GREENSBORO — Attorney General Jeff Sessions and U.S. Attorney for the Middle District of North Carolina Matthew G.T. Martin announced that the Department of Justice is taking a dramatic step to increase resources to combat violent crime, enforce our immigration laws, and help impact the devastating opioid crisis.
In the largest increase in decades, the Department of Justice is allocating 311 new Assistant United States Attorneys to assist in priority areas. Those allocations are as follows: 190 violent crime prosecutors, 86 civil enforcement prosecutors, and 35 additional immigration prosecutors.
Many of the civil enforcement AUSA’s will support the newly created Prescription Interdiction & Litigation Task Force which targets the opioid crisis at every level of the distribution system.
“Under President Trump’s strong leadership, the Department of Justice is going on offense against violent crime, illegal immigration, and the opioid crisis — and today we are sending in reinforcements,” Sessions said. “We have a saying in my office that a new federal prosecutor is ‘the coin of the realm.’ When we can eliminate wasteful spending, one of my first questions to my staff is if we can deploy more prosecutors to where they are needed.

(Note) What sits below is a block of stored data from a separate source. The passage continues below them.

Simulation summary

r2SCAN+U gives Fr4NpO5 (I4, #79) a net spin moment of 0.10 μB/atom.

MAX-phase Cr₂AlC, Pd_Cr, 1-in-16 replacement; TM (remark: doubtful); N(E) within ~0.4 eV of EF: 0.709 states/eV per atom; spin polarization P close to the Fermi level: 12.75 %; net μ_spin per cell: 10.03 μB; largest local spin magnetic moment μ_spin: 1.207 μB
tetragonal ordered SnSi₁.₅Ge₁.₅C [I4̄m2, No. 119], In_Si (next to 4 C), 1-in-15 replacement; r2SCAN+SOC; N(E) within ~0.4 eV of EF: 0.088 states/eV per atom
BaPtZn [P63/mmc], Al substituting for Zn, 25% Al; DFT-LDA; N(E) within ~0.4 eV of EF: 0.530 states/eV per atom
tetragonal intermetallic MgAg₅Zn [P4/mmm, No. 123], neutral Mgᵢ, 28-site supercell; N12; N(E) within ~0.4 eV of EF: 0.297 states/eV per atom
rhombohedral intermetallic Hf₂NbMo₃ [R3̄m, No. 166], Ta_Hf, 1-in-8 replacement; DFT (PBEsol); N(E) within ~0.4 eV of EF: 0.633 states/eV per atom
orthorhombic intermetallic BaCd₂ [Imma, No. 74], Rb_Ba, 1-in-8 replacement; HSEsol; N(E) within ~0.4 eV of EF: 0.616 states/eV per atom
Sc8C3N [R-3m], neutral C vacancy, 24-atom cell; HSE03; N(E) within ~0.4 eV of EF: 0.556 states/eV per atom
Ti8CN4 [R-3m]; HSEsol; N(E) within ~0.4 eV of EF: 0.411 states/eV per atom
In3Te [Pnma]; DFT-LDA; N(E) within ~0.4 eV of EF: 0.374 states/eV per atom
tetragonal intermetallic TaFeGa₅ [P4/mmm, No. 123]; r2SCAN meta-GGA; N(E) within ~0.4 eV of EF: 0.468 states/eV per atom
HfAuAg [P4/nmm], Ga substituting for Au, 1 in 8; r2SCAN+rVV10; N(E) within ~0.4 eV of EF: 0.386 states/eV per atom
tetragonal Ge₃Si₂C [I4̄m2, No. 119]; r2SCAN meta-GGA; N(E) within ~0.4 eV of EF: 0.047 states/eV per atom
First-principles data

DFT-r2SCAN predicts that Co3MnO8 (space group P-3m1, #164) has an enthalpy of formation of -1.25 eV atom⁻¹.

DFT-r2SCAN gives In4C3PH11F12 (space group Cm, #8) an enthalpy of formation of -1.53 eV atom⁻¹.

DFT-r2SCAN gives Ag2HfO3 (space group C2/m, #12) an enthalpy of formation of -1.93 eV atom⁻¹.

DFT-r2SCAN predicts that Sc3GaO4 (space group P21/m) has an enthalpy of formation of -3.03 eV atom⁻¹.

DFT-r2SCAN predicts that CsCl-type CoBe has an enthalpy of formation of -0.17 eV atom⁻¹.

DFT-PBEsol predicts that cubic aluminum monophosphide has an enthalpy of formation of -0.58 eV atom⁻¹. Experiment gives AlP (F-43m) a formation enthalpy of -166.5 kJ/mol (single crystal, 298 K).

r2SCAN+U+rVV10 predicts that CoSnWO6 (space group Pbcn, #60) has an enthalpy of formation of -1.94 eV atom⁻¹.

DFT-r2SCAN predicts that barium digermanide (space group P4332, #212) has an enthalpy of formation of -0.58 eV atom⁻¹.

r2SCAN+rVV10 gives Ti2AsF (space group P21/m, #11) an enthalpy of formation of -1.82 eV atom⁻¹.

r2SCAN+rVV10 predicts that In2SbTe2 (space group R-3m, #166) has an enthalpy of formation of -0.33 eV atom⁻¹.

r2SCAN+rVV10 gives TaPd2Se4 (space group C2/m, #12) an enthalpy of formation of -0.58 eV atom⁻¹.

DFT-r2SCAN gives Al2WO6 (space group P42/mnm, #136) an enthalpy of formation of -2.85 eV atom⁻¹.

r2SCAN+rVV10 predicts that ScSbN (space group P21/m, #11) has an enthalpy of formation of -1.45 eV atom⁻¹.

DFT-r2SCAN predicts that FeRu2B (space group P63/mmc, #194) has an enthalpy of formation of -0.07 eV atom⁻¹.

DFT-r2SCAN gives CaAl4As4S (space group R-3m, #166) an enthalpy of formation of -0.69 eV atom⁻¹.

r2SCAN+rVV10 gives FeHfNS2 (space group P-1, #2) an enthalpy of formation of -1.23 eV atom⁻¹.

DFT-r2SCAN gives Gd2Mg2O5 (space group P-3m1, #164) an enthalpy of formation of -3.30 eV atom⁻¹.

DFT-r2SCAN gives Ti2AuGa (space group Pmmn, #59) an enthalpy of formation of -0.51 eV atom⁻¹.

r2SCAN+rVV10 gives Ag5BiSeS3 (space group P-1, #2) an enthalpy of formation of -0.19 eV atom⁻¹.

DFT-r2SCAN gives BaBiSnF7 (space group P4/nmm, #129) an enthalpy of formation of -2.96 eV atom⁻¹.

PBE0 predicts that Ag2CuF6 (space group P21/c, #14) has an enthalpy of formation of -1.38 eV atom⁻¹.

DFT-r2SCAN gives Cu5ScO4 (space group P21/c) an enthalpy of formation of -1.29 eV atom⁻¹.

DFT-HSE06 gives SrCuZnF7 (space group P21/c, #14) an enthalpy of formation of -2.58 eV atom⁻¹.

r2SCAN+rVV10 gives Fe2ScSbS5 (space group P21, #4) an enthalpy of formation of -0.72 eV atom⁻¹.

DFT-r2SCAN predicts that Y3CuO5 (space group P21/m, #11) has an enthalpy of formation of -3.23 eV atom⁻¹.

r2SCAN+rVV10 predicts that Zr2PtSb4 (space group P21/m, #11) has an enthalpy of formation of -0.68 eV atom⁻¹.

DFT-r2SCAN predicts that Ru5B2 (space group P63/mmc, #194) has an enthalpy of formation of -0.12 eV atom⁻¹.

r2SCAN+rVV10 gives CuPdP2O7 (space group Cc, #9) an enthalpy of formation of -1.72 eV atom⁻¹.

r2SCAN+rVV10 predicts that Cu3WSe5 (space group P-3, #147) has an enthalpy of formation of -0.28 eV atom⁻¹.

rev-vdW-DF2 predicts that SnGeS3 (space group C2/m, #12) has an enthalpy of formation of -0.36 eV atom⁻¹.

r2SCAN+U gives CoNbF6 (space group P-1, #2) an enthalpy of formation of -2.90 eV atom⁻¹.

DFT-r2SCAN gives RhHfO2(BO3) (space group Cc, #9) an enthalpy of formation of -2.44 eV atom⁻¹.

Calculated properties

LAK run on Ni5Ga3Sn2 (space group Cmcm), r2SCAN structure, axes a < c < b finished: ballistic conductance per area (across the (001) plane) = 0.441 ×10¹⁵ S/m², ballistic conductance per area (across the (100) plane) = 0.690 ×10¹⁵ S/m², ballistic conductance per area (across the (010) plane) = 0.495 ×10¹⁵ S/m², ballistic conductance per area (across the (110) plane) = 0.693 ×10¹⁵ S/m², ballistic conductance per area (across the (101) plane) = 0.682 ×10¹⁵ S/m², ballistic conductance per area (across the (011) plane) = 0.483 ×10¹⁵ S/m²
r²SCAN+rVV10//rev-vdW-DF2 run on surface reaction CH3C(NH)NH2_ads → CH3C(N)NH2_ads + H_ads on single-crystal Co(0001) (remark: the same calculation in rev-vdW-DF2 missed its lab check) finished: activation barrier from the adsorbed reactant = 0.91 eV, energy of the transition state relative to the gas-phase reactant = -0.73 eV
RPBE//r²SCAN+rVV10 run on H-covered Si(110) with one adatom bound to each topmost Si, etch step H2O2(g) → H2O (near the surface, with no covalent bond to it) + O (on the site's own Si and its neighbour Si), with the surface's Si-Si (the named bond) parted (the first reaction of H2O2 near the Si-Si chain bond of (*Si)(*SiH)SiF2; once the site has reacted with 1 HF), 1.25 nm² cell (remark: r2SCAN+rVV10 missed its lab check on barriers; another bond may react more easily) finished: activation barrier (from the adsorbed state) = 0.43 eV, transition-state energy (relative to the separated reactants) = 0.44 eV, reverse barrier = 5.10 eV
r²SCAN with semicore states run on amorphous 3:1:2 indium-gallium-zinc oxide, O atom (bonded to 1 In, 1 Ga and 1 Zn at 1.82 to 2.13 Å), defect-free, quenched sample 7 (remark: such values missed their lab check; a learned potential made the glass) finished: quadrupole coupling C_Q of ¹⁷O = 5.44 MHz
r²SCAN+rVV10 run on 1T-SnS2 monolayer, free-standing, with one top-side S point vacancy and one Au atom, where it lands from above (remark: this method missed its lab check) finished: height above the sheet's mid-plane = 1.61 Å
r²SCAN on r²SCAN+rVV10 geometries run on Pca2_1 ZrO2 (011) slab in vacuum (8 cation layers), polar axis c, in-plane lattice relaxed, with areas as cut, bare, faces named by its polarization as cut (remark: not checked against measurements; the film left that phase as it relaxed, and what it became depends on the search) finished: excess energy per surface area (mean of both faces, relative to the crystal) = 1.015 J/m², energy relative to the bulk monoclinic (P21/c) phase = 349.6 meV per cation, vacuum level at the polarization's positive face minus that at its negative face = 0.00 eV
harmonic transition-state theory on optB88-vdW//rev-vdW-DF2 run on the reaction Rh(CH2CHCH2)2* + O* → Rh(CH2CHCH2)* + CH2CHCH2O* on Rh(111) (remark: the same calculation in rev-vdW-DF2 missed its lab check on barriers; only an estimate, as no saddle converged) finished: log10 of the forward rate constant in s⁻¹ (200 °C, per site at unit coverages) = -2.1, log10 of the forward rate constant in s⁻¹ (300 °C, per site at unit coverages) = 0.5, log10 of the forward rate constant in s⁻¹ (400 °C, per site at unit coverages) = 2.4, log10 of the backward rate constant in s⁻¹ (300 °C, per site at unit coverages) = 5.6
ωB97M-V//ωB97X-D3(BJ) run on gas-phase dissociation Al(OAc)3⁻ (rearranged) → Al(OAc)2⁻ (rearranged) + OAc (remark: not checked against measurements; the ion is at best metastable) finished: dissociation energy at 0 K = 4.29 eV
First-principles data

PBEsol run on monoclinic LuSc5Ta2O14 (C2), +2.4% (001) biaxial strain finished: conduction-band effective mass = 1.54 m₀
HSE06@PBE run on beta-quartz silicon dioxide finished: calculated bandgap energy = 7.5 eV; vs experimental value: SiO2 (amorphous, fused silica): band gap 9.0 eV (298 K)
PET-OMat-S (machine-learned potential) run on tetragonal TaNbRu6 (P4/mmm), +0.75% (100) biaxial strain finished: volume per atom = 15 Å³ per atom
r²SCAN run on In2Ga2AlSb5 (R3m), +0.75% biaxial strain in the (0001) plane finished: strain energy Es = 1.172 meV per atom, avg. in-plane stress (+ = tension) = 0.778 GPa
DFT results

According to HSE06 on r²SCAN geometries, a Zn atom (bonded to 4 O; 3.39 Å from the defect) at an O vacancy (charge +2; the missing O was bonded to 2 In and 1 Zn; nearest metals In at 2.3 Å, Zn at 2.3 Å, In at 2.7 Å, Zn at 2.8 Å and Zn at 2.9 Å) in amorphous In-Zn-O with In:Zn = 1:3 (remark: such values missed their lab check; a learned potential made the glass) has a C_Q (e²qQ/h) of ⁶⁷Zn of 46.2 MHz. According to LAK on r²SCAN geometries, a Zn atom (bonded to 4 O and 1 H; to 4 O without the defect; 2.12 Å from the defect) at interstitial H (charge -1; as H on metal; nearest metals In at 1.8 Å, Zn at 1.9 Å, Zn at 2.1 Å, Zn at 2.3 Å and In at 3.2 Å) in amorphous InGaZnO4 generated with a cooling rate of 3 K/ps (remark: such values missed their lab check; a learned potential made the glass; usually not the lowest form at this charge; includes a lasting rearrangement of the glass) has a C_Q (e²qQ/h) of ⁶⁷Zn of 21.4 MHz. At the LAK on r²SCAN geometries level, a Zn atom (bonded to 4 O; 2.95 Å from the defect) at an O vacancy holding two H (charge 0; as two H on metals; the missing O was bonded to 2 In and 2 Zn; nearest metals Zn at 1.8 Å, In at 2.2 Å, In at 2.4 Å, Zn at 3.0 Å and Ga at 3.4 Å) in amorphous In-Ga-Zn-O (In:Ga:Zn = 1:1:2) (remark: such values missed their lab check; a learned potential made the glass) shows a C_Q (e²qQ/h) of ⁶⁷Zn of 38.9 MHz. At the DFT (r2SCAN) level, a Zn atom (bonded to 4 O at 1.91 to 2.04 Å) in amorphous In-Ga-Zn oxide (In:Ga:Zn = 5:1:3) (defect-free, quenched sample 4) (remark: such values missed their lab check; a learned potential made the glass) shows a C_Q (e²qQ/h) of ⁶⁷Zn of -20.2 MHz and an EFG tensor asymmetry of 0.14. At the DFT (r2SCAN) level, a Zn atom (bonded to 4 O at 1.93 to 2.06 Å) in amorphous In-Ga-Zn-O (In:Ga:Zn = 2:1:2) (pristine, quenched model 4) (remark: such values missed their lab check; a learned potential made the glass) shows a C_Q (e²qQ/h) of ⁶⁷Zn of 22.5 MHz and an EFG tensor asymmetry of 0.30. According to DFT (r2SCAN), a Zn atom (bonded to 4 O at 1.93 to 2.11 Å) in amorphous In-Ga-Zn-O (In:Ga:Zn = 1:3:6) (pristine, quenched model 3) (remark: such values missed their lab check; a learned potential made the glass) has a C_Q (e²qQ/h) of ⁶⁷Zn of 21.4 MHz and an EFG tensor asymmetry of 0.35. According to LAK on r²SCAN geometries, a Zn atom (bonded to 4 O at 1.87 to 2.00 Å) in amorphous Ga-Zn-O with Ga:Zn = 1:2 (pristine, quenched model 2) (remark: such values missed their lab check; a learned potential made the glass) has a C_Q (e²qQ/h) of ⁶⁷Zn of -17.1 MHz. At the LAK on r²SCAN geometries level, a Zn atom (bonded to 4 O; 2.46 Å from the defect) at interstitial H (charge -1; as a hydroxyl; nearest metals Zn at 2.4 Å, Zn at 2.5 Å, In at 2.6 Å, In at 2.6 Å and In at 2.7 Å) in amorphous In-Ga-Zn-O (In:Ga:Zn = 2:1:3) (remark: such values missed their lab check; a learned potential made the glass; metals trap two of the electrons, and in HSE06 such forms are almost never as stable as charge +1; includes a lasting rearrangement of the glass; the sign means little, as η is near 1) shows a C_Q (e²qQ/h) of ⁶⁷Zn of 16.7 MHz.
DFT results

crystal; symmetry; method; density [g/cm³]; energy above competing phases [meV/atom]; cohesive energy [eV/atom]; states at Fermi level [per eV per atom]
UIrAl; #189; r2SCAN+rVV10; 13.50; -53; 6.53; 0.57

First-principles data

compound & space group & system & theory & remark & magnetization M [μB/atom] & lab value \\
\hline
rhombohedral Ni3SO6 & R3 & (0001) in-plane biaxial strain of -0.75% & DFT-PBE & not the ground state & 0.60 & - \\
tetragonal NiCo2Fe3 & P4/mmm & uniaxial [001] strain of +3%, laterally clamped & DFT (LDA) & - & 1.98 & - \\
BaEuSi4 & P-3m1 & - & PBE+D4+U & - & 1.17 & - \\
Mn3AlC & Pm-3m & - & DFT-PBE & - & 0.78 & net moment = 0.72 μB/atom (extrapolated to 0 K, from the saturation magnetisation, on an induction-melted alloy) \\
rhombohedral Mn4MgS6 & R-3 & (0001) in-plane biaxial strain of -1.2% & DFT-PBEsol & - & 0.03 & - \\
tetragonal Ni4Cr2Ti2Si7 & I4/mmm & - & DFT-PBE & - & 0.00 & - \\
Heusler AlFe2Mn & - & cell parameters taken from MnFe2Si & DFT-PBEsol & - & 0.50 & unstrained AlFe2Mn (Fm-3m): saturation moment per atom = 0.395 μB (magnetization) \\
orthorhombic dicobalt germanide & Pnma & - & DFT-PBEsol & - & 0.25 & - \\
tetragonal MnLiAs & P4/nmm & - & DFT-PBE & - & 0.51 & - \\
monoclinic GaFeCs2S4 & C2 & (001) in-plane biaxial strain of +3% & DFT (r2SCAN) & - & 0.00 & - \\
hexagonal yttrium nickel manganite & P-6m2 & - & DFT (r2SCAN) & - & 0.42 & Y2NiMnO6 (P21/c): saturation moment per atom = 0.485 μB (polycrystal, magnetisation at 5 K and 5 T) \\
orthorhombic Ni8CoFe2Mn & Pmm2 & (010) in-plane biaxial strain of +0.8% & DFT-PBEsol & - & 1.31 & - \\
rutile vanadium(IV) oxide & P4_2/mnm & ferromagnetic order & rSCAN & - & 0.33 & - \\
BiNiSbTe4 & - & two-dimensional structure & DFT-PBEsol & - & 0.00 & - \\
ordered VSe1.5Te0.5 & - & two-dimensional structure, -1.2% equibiaxial in-plane strain & DFT-PBE & - & 0.33 & - \\
RbLiFeO2 & C2/m & - & PBE+U & - & 0.00 & - \\
triclinic RuLaBa2O6 & P-1 & uniaxially strained by +2% along [100] & WC & - & 0.30 & - \\
EuNi2As2 & I4/mmm & - & DFT-PBE & - & 1.36 & - \\
tetragonal VTaSe5 & I4mm & - & DFT (LDA) & - & 0.00 & - \\
rhombohedral Cu2Ag2Co & R3m & (0001) in-plane biaxial strain of +1% & DFT-PBEsol & - & 0.32 & - \\
Mn3Ru3In2C2 & P4mm & +1.2% shear strain between [001] and [110] & DFT-PBEsol & - & 0.70 & - \\
tetragonal CdMnO2 & P4/mmm & cell parameters taken from MgCdO2 & SCAN & - & 1.25 & - \\
MnSnNSb & P3m1 & - & RPBE & - & 0.75 & - \\
tetragonal VTiO4 & I-4m2 & initial symmetry I-4m2 & SCAN & - & 0.17 & - \\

“I have personally worked to re-purpose existing funds to support this critical mission, and as a former federal prosecutor myself, my expectations could not be higher,” he continued. “These exceptional and talented prosecutors are key leaders in our crime fighting partnership. This addition of new assistant U.S. attorney positions represents the largest increase in decades.”
In the Middle District of North Carolina, two of these AUSAs will focus on violent crime, and one will focus on civil enforcement. The Middle District office is responsible for enforcing federal law in 24 counties: Alamance, Cabarrus, Caswell, Chatham, Davidson, Davie, Durham, Forsyth, Guilford, Hoke, Lee, Montgomery, Moore, Orange, Person, Randolph, Richmond, Rockingham, Rowan, Scotland, Stanly, Stokes, Surry, and Yadkin. These counties are home to approximately 3 million North Carolinians.
“These three new prosecutor positions are crucial to our office’s ability to reduce violent crime, attack exploitation, and impact the opioid crisis in this region,” said Martin. “The public’s investment of these positions in our office will pay dividends in public safety and law enforcement. We are committed to getting the job done on behalf of our citizens.”